From 58340f9dbf0adb57c9d4dd3e719702d31f586be1 Mon Sep 17 00:00:00 2001
From: Vlad Lazar <vlalazar.vlad@gmail.com>
Date: Tue, 11 Jun 2024 15:00:36 +0100
Subject: [PATCH] storcon: add node fill algorithm

---
 storage_controller/src/scheduler.rs |  39 +++++++
 storage_controller/src/service.rs   | 153 ++++++++++++++++++++++++++++
 2 files changed, 192 insertions(+)

diff --git a/storage_controller/src/scheduler.rs b/storage_controller/src/scheduler.rs
index 4ab85509dc..0bd2eeac35 100644
--- a/storage_controller/src/scheduler.rs
+++ b/storage_controller/src/scheduler.rs
@@ -1,4 +1,5 @@
 use crate::{node::Node, tenant_shard::TenantShard};
+use itertools::Itertools;
 use pageserver_api::controller_api::UtilizationScore;
 use serde::Serialize;
 use std::collections::HashMap;
@@ -283,6 +284,44 @@ impl Scheduler {
         }
     }
 
+    // Check if the number of shards attached to a given node is lagging below
+    // the cluster average. If that's the case, the node should be filled.
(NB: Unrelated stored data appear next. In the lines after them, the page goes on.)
ML-DD-r2SCANH with spin-orbit coupling predicts that Ag8Ga7ScO16 in C2/m, no. 12 has an estimated energy band gap of 2.57 eV.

Estimates, from a fitted model

For each compound: ML-estimated volume per atom [Å³]; ML-estimated characteristic Debye temperature [K]; ML-estimated highest zone-centre phonon frequency [meV]
Ni₂ZnF₆ | 11.16, 449, 67
K₃AsF₆ | 17.62, 235, 73
PrFeB₄ | 10.52, 668, 110
YGePt | 19.09, 284, 29
RbCuCoF₅ | 14.45, 293, 71
CsK₆C₃NO₄ | 21.2, 236, 210
Pr3Si2ClO8 [C2/c] | 14.29, 416, 130
EuHf₆N₉ | 12.25, 432, 93
K₂Ni₃P₄O₁₂F₄ [P2₁/c, no. 14] | 12.89, 449, 140
K2NiH6C4N4O3 | 12.87, 291, 360
RbCd₂LaCl₂O₃ | 20.5, 230, 70
H₅SC₃Cl₄Se₃ | 17.89, 182, 340
H₇AsRhC₂O₅F | 10.19, 275, 380
NaCdB₃O₆ | 11.22, 409, 190
TbYGa₂O₈ | 12.15, 462, 100
Ag₅LuO₄ | 15.33, 200, 67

| formula | space group | method | lowest plasmon energy [eV] |
|---|---|---|---|
| La5Ag2Zn | No. 140 | ML-r²SCAN | 10.6 |
| Ca3Zn2Ag4 | No. 12 | ML-r²SCAN | 8.5 |
| Y2Zn3In3 | Pmmm | ML-r²SCAN | 12.7 |
| PdPtRuGe | No. 216 | ML-r²SCAN | 19.3 |
| LaZrMo | No. 129 | ML-r²SCAN | 11.1 |
| ScHfAlCo | No. 216 | ML-r²SCAN | 15.1 |
| Ca3PdIn3Ge2 | No. 189 | ML-r²SCAN | 12.7 |
| Rh2PtCu | I-4m2 | ML-r²SCAN | 15.5 |
| Au2InGeSe4 | No. 82 | ML-r²SCAN | 13.3 |
| Mg3Ru | Cmcm | ML-r²SCAN | 12.8 |
| MgAl4 | No. 139 | ML-r²SCAN | 14.7 |
| Ba5As3 | No. 65 | ML-r²SCAN | 8.5 |
| PdCoMn2 | No. 26 | ML-r²SCAN | 11.5 |
| La4Pr6Zn7Sn17 | No. 8 | ML-r²SCAN | 13.1 |
| NaIr4Si4 | No. 123 | ML-r²SCAN | 21.3 |
| Zr2ScCu2 | P4/mbm | ML-r²SCAN | 14.4 |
Estimates, from a fitted model

For each compound: ML-estimated relative permittivity; ML-estimated incompressibility [GPa]; ML-estimated formation energy [eV/at.]; ML-estimated energy gap [eV]; ML-estimated volume per atom V₀ [Å³]
Ca₀.₉₉Ba₀.₀₁Ta₄O₁₁: 35.0, 180, -3.2, 4.52, 12.8
KRb₂AsO₄: 7.5, 34, -2.0, 5.00, 18.9
Rb3PrBr6: 6.6, 13, -2.1, 4.99, 40
PbZr0.8Ti0.2O3: 111, 110, -2.7, 3.70, 14.1
NaGaF4: 7.2, 51, -3.0, 8.59, 12.5
ZnCuS₂O₆: 6.9, 52, -1.4, 3.17, 12.7
SnS₂O₅: 9.5, 20, -1.4, 4.11, 15.5
B₂Te₃: 9.7, 23, 0.06, 1.58, 25
BaNb2Sb2O9: 127, 76, -2.5, 3.28, 14.3
CsNa2Tl6FO10: 16.3, 90, -1.1, 2.11, 15.5
In₂Fe(VO₄)₃ [P6₃/m]: 11.0, 80, -2.1, 2.13, 13.9
Na₀.₂Li₀.₈AlSi₂O₆: 8.8, 140, -3.2, 8.38, 9.9
GeN₄O₁₂: 4.57, 16, -0.42, 4.78, 13.5
Sr₅Nb₂Sb₂O₁₅: 24.8, 130, -2.9, 3.86, 13.4
LaCa₄B₃S₁₀: 11.2, 49, -1.6, 3.23, 22
Ca2LiIO6: 13.2, 100, -2.1, 3.78, 11.8
ErCu2O5: 13.1, 150, -1.8, 1.23, 11.1
Lu2ZnS4: 11.7, 77, -1.9, 2.75, 23
Mn0.05ZnFe0.95O2 [R-3m]: 14.5, 160, -1.6, 2.55, 10.8
SnH₂ [Fm3̄m]: 11.1, 13, 0.20, 3.35, 16.2
Pb₀.₉Cd₀.₁F₂: 30.1, 59, -2.3, 5.39, 16.6
TbTiNbO6 [Pbcn]: 26.7, 140, -3.4, 3.46, 12.2
Ca4GdBi3O10: 18.9, 73, -2.5, 3.39, 15.9
YbZrTaO6 [Pbcn]: 22.6, 160, -3.6, 4.08, 12.3
Sr₆LiBiW₂O₁₄: 26.9, 90, -2.7, 3.38, 14.4
Ca2BeGe2O7: 12.9, 100, -2.7, 5.57, 12.4
Ba₃Sr₆In₆GeO₂₀: 19.1, 110, -2.6, 3.57, 15.4
SrPr₂Si₃O₁₀: 11.0, 110, -3.5, 6.38, 13.3
Ba₂V₂S₇ [P1̄]: 13.3, 32, -1.5, 1.20, 24
K₅Na₃S₃Cl₂O₁₆: 6.3, 35, -1.7, 6.36, 15.3
GdTiNbO₆: 31.4, 150, -3.3, 3.77, 12.2
CaMnH₄ClO₆: 7.0, 41, -1.5, 2.99, 10.9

+    pub(crate) fn compute_fill_requirement(&self, node_id: NodeId) -> usize {
+        let Some(node) = self.nodes.get(&node_id) else {
+            debug_assert!(false);
+            tracing::error!("Scheduler missing node {node_id}");
+            return 0;
+        };
+        assert!(!self.nodes.is_empty());
+        let expected_attached_shards_per_node = self.expected_attached_shard_count();
+
+        for (node_id, node) in self.nodes.iter() {
+            tracing::trace!(%node_id, "attached_shard_count={} shard_count={} expected={}", node.attached_shard_count, node.shard_count, expected_attached_shards_per_node);
+        }
+
+        if node.attached_shard_count < expected_attached_shards_per_node {
+            expected_attached_shards_per_node - node.attached_shard_count
+        } else {
+            0
+        }
+    }
+
+    pub(crate) fn expected_attached_shard_count(&self) -> usize {
+        let total_attached_shards: usize =
+            self.nodes.values().map(|n| n.attached_shard_count).sum();
+
+        assert!(!self.nodes.is_empty());
+        total_attached_shards / self.nodes.len()
+    }
+
+    pub(crate) fn nodes_by_attached_shard_count(&self) -> Vec<(NodeId, usize)> {
+        self.nodes
+            .iter()
+            .map(|(node_id, stats)| (*node_id, stats.attached_shard_count))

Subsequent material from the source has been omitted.